August 26, 2016 at 09:00 by Martin Rotter | attached images

Sometimes you may need to clone some custom Git repository and use it when your application gets compiled on Travis CI. This simple tutorial will show you how to do it in a secure way.

Travis mascot

Let’s suppose that your Git repositories, you want to work with, are stored on GitHub. You need to setup new personal access token on GitHub:

  1. Go to your GitHub user settings and select section “Personal access tokens”.
  2. Generate new token, let’s represent token’s value for purpose of this tutorial as <TOKEN>.

Now, you need to let Travis CI know about your access token:

  1. Go to your project page on Travis CI and open its settings.
  2. Add new environment variable, name it GH_TOKEN and set <TOKEN> as its value.
  3. Save your settings.

Now, you need to write the actual script which makes use of the token and does whatever you want to do with your custom Git repositories. Travis CI works via travis.yml configuration file, which is placed usually in the root folder of your project. This configuration file offers several sections where you can execute your scripts, depending in which phase of project building you want to execute your custom actions.

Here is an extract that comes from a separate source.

DFT results

indium monosulfide (InS), nanosheet, +0.8% uniaxial strain in its plane, at right angles to a shortest lattice vector by DFT (PBEsol) -> conduction-band effective mass 0.24 m_0
barium zirconium titanium oxide Ba2ZrTiO6 (P4mm) by DFT (PBE) (remark: doubtful) -> conduction-band effective mass 0.73 m_0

Let’s suppose you want to perform some steps when your Travis CI build is successfull. In that case, add this to your travis.yml file:

after_success:
 - # Set your identification.
 - git config --global user.email "<YOUR_GITHUB_EMAIL>"
 - git config --global user.name "<YOUR_GITHUB_USERNAME>"
 - 
 - # Clone some repository you want into "repo" subfolder.
 - git clone https://<YOUR_GITHUB_USERNAME>:${GH_TOKEN}@github.com/<REPO>.git ./repo
 - 
 - # Now, perform your custom actions. Custom repository is cloned int "repo" subfolder of PWD.
 - 
 - # After your actions are done, you might want to commit and push your changes.
 - cd repo
 - git commit -m "Actions done."
 - git push

The key thing is that you use your personal access token via GH_TOKEN environment variable. It is visible in git clone step.

You can see real-world example here. The project uses Travis CI to compile development builds. Then those builsd are uploaded via curl to custom web service and the link to uploaded file is then inserted into another custom GitHub repository.